Breaking Records to Celebrate Records Already Broken
Inspiring salespeople might sound easy. Sales managers launch new programs by offering new incentives to recognize achievement. Celebrating wins, no matter how small, supposedly boosts morale and feeds high energy. Sometimes the magic works. Sometimes it doesn’t. What if your company is going tapioca and management is getting desperate?
The office equipment company I worked for played absurdist games to fire up salespeople. Our president once tried dystopian entertainment to celebrate the company’s most recent sales record by breaking vinyl records. Although it was a clever play on words, he used the idea only once. Since I was a technician; I’ve sometimes regretted that I was never included at sales meetings.
How to smash a record
A clip from It’s a Wonderful Life might be instructive. An old crank Victrola phonograph plays Buffalo Gals while James Stewart and Donna Reed fight about money. Stewart leaves. Reed walks up to the Victrola, swipes the tonearm aside, removes the record, and smashes it on the phonograph cabinet. Domestic fight, a record broken over lost love. There is a better way to watch people smash records. Check out YouTube. No love gets lost for people who compete in record-smashing contests.
A Gong Show
Since it’s fictitious, the Academy of Reality can afford to put on a more spectacular show than vinyl record smashers could. A huge stainless-steel disc hangs from a tripod like a gong in the old Gong Show, a TV contest for amateur performers. If boredom or poor taste grabs your attention, check out the online reruns that either slipped through or stood the test of time. If they disliked a performance, the audience booed their disapproval. A demonic muscle man struck a massive gong with an oversized padded drumstick. The performers retreated from the stage, stung by harsh reality when they found out for whom the gong tolled.

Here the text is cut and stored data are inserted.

BiMg2SbN4 [I-4m2, #119] was studied in PET-OMat-S (machine-learned potential), where its formation energy per atom equals 0.06 eV per atom.
Within PBE, Cu6SbAsS8 [Pm, #6] (biaxially strained by -1.2% in the (100) plane) is found to have an a of 6.299 angstrom, a b lattice parameter of 7.466 angstrom, a cell length c of 6.470 angstrom, a mass per unit volume of 4.553 g/cm³, an average nearest-neighbor distance ⟨d_NN⟩ of 2.295 angstrom and a shortest bond length from Cu to its first coordination sphere of 2.275 angstrom.
KCuH3 [I4/mcm] (+2.4% uniaxial strain along [110], other dimensions held) was studied in PET-OMat-S+D3(BJ) (machine-learned potential) (remark: doubtful: the cells may differ in a second way, such as a distortion that only some of them made, so their differences needn't come from the stated change; without LO-TO splitting), where its maximum zone-center phonon frequency (no LO-TO splitting) equals 1536 1/cm.
Within PBE+D4, AgGaOSe [Pmm2] (at 2 GPa) is found to have an average DOS within approximately ±0.2 eV of the Fermi level of 0.347 states/eV per atom and an average Fermi velocity of 6.025 10⁵ m/s.
Within PBE+D3(BJ), MoNbS2Se2 [P3m1, #156] (biaxially strained by -3.6% in the (0001) plane) is found to have an a of 3.168 angstrom, a cell length c of 12.47 angstrom, a mass per unit volume of 6.293 g/cm³, an average nearest-neighbor distance ⟨d_NN⟩ of 2.452 angstrom, a shortest bond length from Se to its first coordination sphere of 2.519 angstrom and a distance from Se to its farthest first-shell neighbor of 2.567 angstrom.
Zn4HgSe4Te [Imm2, #44] (biaxially strained by +2.4% in the (001) plane) was studied in Stillinger-Weber (force field), where its cell volume per atom equals 25.5 Å³/atom.
Within PBEsol, TiSO5 [Pnma, #62] (biaxially strained by -0.8% in the (001) plane) (remark: doubtful) is found to have an electron effective mass m* of 1.03 m0.
MgCr2O4 [Fd-3m] (-2.4% uniaxial strain along [111]) was studied in PET-OMat-S (machine-learned potential) (remark: not the ground state), where its cell volume per atom equals 10.8 Å³/atom. As measured, unstrained MgCr2O4 (Fd-3m) has a volume of 10.32 Å³/atom (293 K, diffraction).
Cd3HgSTe3 [Imm2] was studied in LDA, where its mass per unit volume equals 6.511 g/cm³, its average nearest-neighbor distance ⟨d_NN⟩ equals 2.621 angstrom, its a equals 8.815 angstrom, its b lattice parameter equals 8.840 angstrom and its cell length c equals 12.47 angstrom.
Within PBE, Sn2ZnTe3 [P-3m1] is found to have a cell volume per atom of 29.6 Å³/atom.
AlGaIn2S5O [Cm, #8] was studied in PBEsol, where its a equals 15.30 angstrom, its b lattice parameter equals 3.564 angstrom, its cell length c equals 7.172 angstrom, its mass per unit volume equals 4.414 g/cm³, its average nearest-neighbor distance ⟨d_NN⟩ equals 2.267 angstrom and its conventional unit cell angle β equals 104.8 degrees.
Al2GaInO6 [R3, #146] (uniaxial strain ε = -3% along [11-20]) was studied in optB88-vdW, where its orientationally averaged effective hole mass (harmonic average) equals 2.690 m0.
Within PBEsol, Al8Cu2Ni5Ir [Cmmm, #65] (biaxially strained by -1% in the (001) plane) is found to have a cell volume per atom of 12.1 Å³/atom.
TiTaN2 [P-6m2] (at 2 GPa) was studied in PBE, where its average DOS within approximately ±0.2 eV of the Fermi level equals 0.436 states/eV per atom and its average Fermi velocity equals 3.866 10⁵ m/s.
A 2D slab of Bi3SbTe6 was studied in PBEsol, where its conduction band minimum below the vacuum level equals 4.41 eV.
VTaO4 [P-4m2] was studied in PBE (remark: doubtful: the gap is so narrow that the bands may be inverted), where its orientationally averaged effective hole mass (harmonic average) equals 2.268 m0.
Within PET-OMat-S (machine-learned potential), ScGa2B3N6 [P3m1, #156] is found to have a formation energy per atom of -0.55 eV per atom.
GaIn3Se3S [P3m1, #156] (under biaxial strain of -4.5% in the (0001) plane, other dimensions fixed) was studied in PBE+D3(BJ) (remark: without LO-TO splitting), where its maximum zone-center phonon frequency (no LO-TO splitting) equals 303 1/cm.
K2PtCl6-type HfRb2Cl6 was studied in PET-OMat-S (machine-learned potential), where its formation energy per atom equals -2.18 eV per atom.
FeMn [P4/nmm, #129] was studied in MEAM (force field), where its cell volume per atom equals 12.0 Å³/atom.
HgSnSeTe [Pmm2, #25] (uniaxial strain ε = +3% along [010]) was studied in PBE+D3(BJ), where its average DOS within approximately ±0.2 eV of the Fermi level equals 0.253 states/eV per atom, its average Fermi velocity equals 7.253 10⁵ m/s, its energy relative to the unstrained structure equals 6.012 meV per atom and its stress along the uniaxial loading direction (positive for tension) equals 2.336 GPa.
B1 CdTe was studied in vdW-DF-cx, where its cell volume per atom equals 27.6 Å³/atom. Experimentally, CdTe (F-43m) has a volume of 34.01 Å³/atom (diffraction).
ZrCl4 [P2/c, #13] was studied in PBE+D3(BJ), where its static dielectric constant ε_0 equals 6.1.
Within PBE+D3(BJ), BiSbTe3 [R3m] is found to have a cell volume per atom of 32.5 Å³/atom.
NbTaCu6Te8 [P-42m, #111] was studied in PBEsol, where its calculated band-gap energy equals 0.94 eV.
Within PET-OMat-S (machine-learned potential), Cr2MnO4 [I4_1md, #109] (biaxially strained by +1.5% in the (100) plane) (remark: doubtful) is found to have an energy relative to the unstrained structure of 4.707 meV per atom and a mean in-plane normal stress in the tension-positive convention of 4.300 GPa.
Within PET-OMat-S (machine-learned potential), Al2Ga3InP6 [P-4m2, #115] (biaxially strained by -1% in the (110) plane) is found to have an energy relative to the unstrained structure of 1.623 meV per atom and a mean in-plane normal stress in the tension-positive convention of -1.222 GPa.
Within PBE, AlBAs2 [Cm, #8] is found to have a cell volume per atom of 18.4 Å³/atom.
Within LDA, wurtzite CdS [P6_3mc, #186] (under biaxial strain of -2.4% in the (0001) plane, other dimensions fixed) is found to have a calculated band-gap energy of 0.98 eV. When unstrained CdS (wurtzite, P63mc) is measured, the band gap is 2.42 eV (at Γ).
Within PBE, Cs2NaLaF6 [Fm-3m] is found to have a cell volume per atom of 20.9 Å³/atom.
Within HSE06, Ti2AlCuO6 [R3, #146] (biaxially strained by -1.5% in the (0001) plane) is found to have a calculated band-gap energy of 2.21 eV.
V2ZnP4O14 [P-1, #2] was studied in PBE, where its cell volume per atom equals 12.0 Å³/atom.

How to Destroy a Disc That’s Not Vinyl
The Academy’s Director doesn’t need to perform Wonderful Life, or the Gong Show to celebrate success. He’s too sophisticated to copy a TV show. To memorialize the newest sales record, he needs to destroy a steel disc, a crude likeness of a record that’s not vinyl. He dons welders’ goggles. A rookie tech lights up an oxyacetylene cutting torch, the gas ax of the working people. He twists a valve slightly, adding more oxygen to the mix. The flame turns from yellow to a dark blue; the severe hissing sound intensifies as if to intimidate. Room lights dim The Director directs the intense blue flame at the platter’s topside. The steel turns cherry red, burns through, and showers yellow sparks on officers, keyboard jockeys, and techs alike. The torch slices slowly downward through the stainless steel. Supposedly, the flying sparks don’t sting much.
Top Tech Award
Contests try to motivate workers to play new-age proletariat games. I worked in an office equipment shop for a couple of years before becoming an onsite tech at an insurance company. At monthly meetings, one field tech out of sixty would win a tech of the month plaque. I worked in-house with one supervisor and one coworker. Based on our stats, my coworker won the shop tech performance award eleven months a year. I always won top shop tech of the remaining month when he took vacation time off. The meeting needed a laugh. No matter who won, the new plaque always ended up in the trash.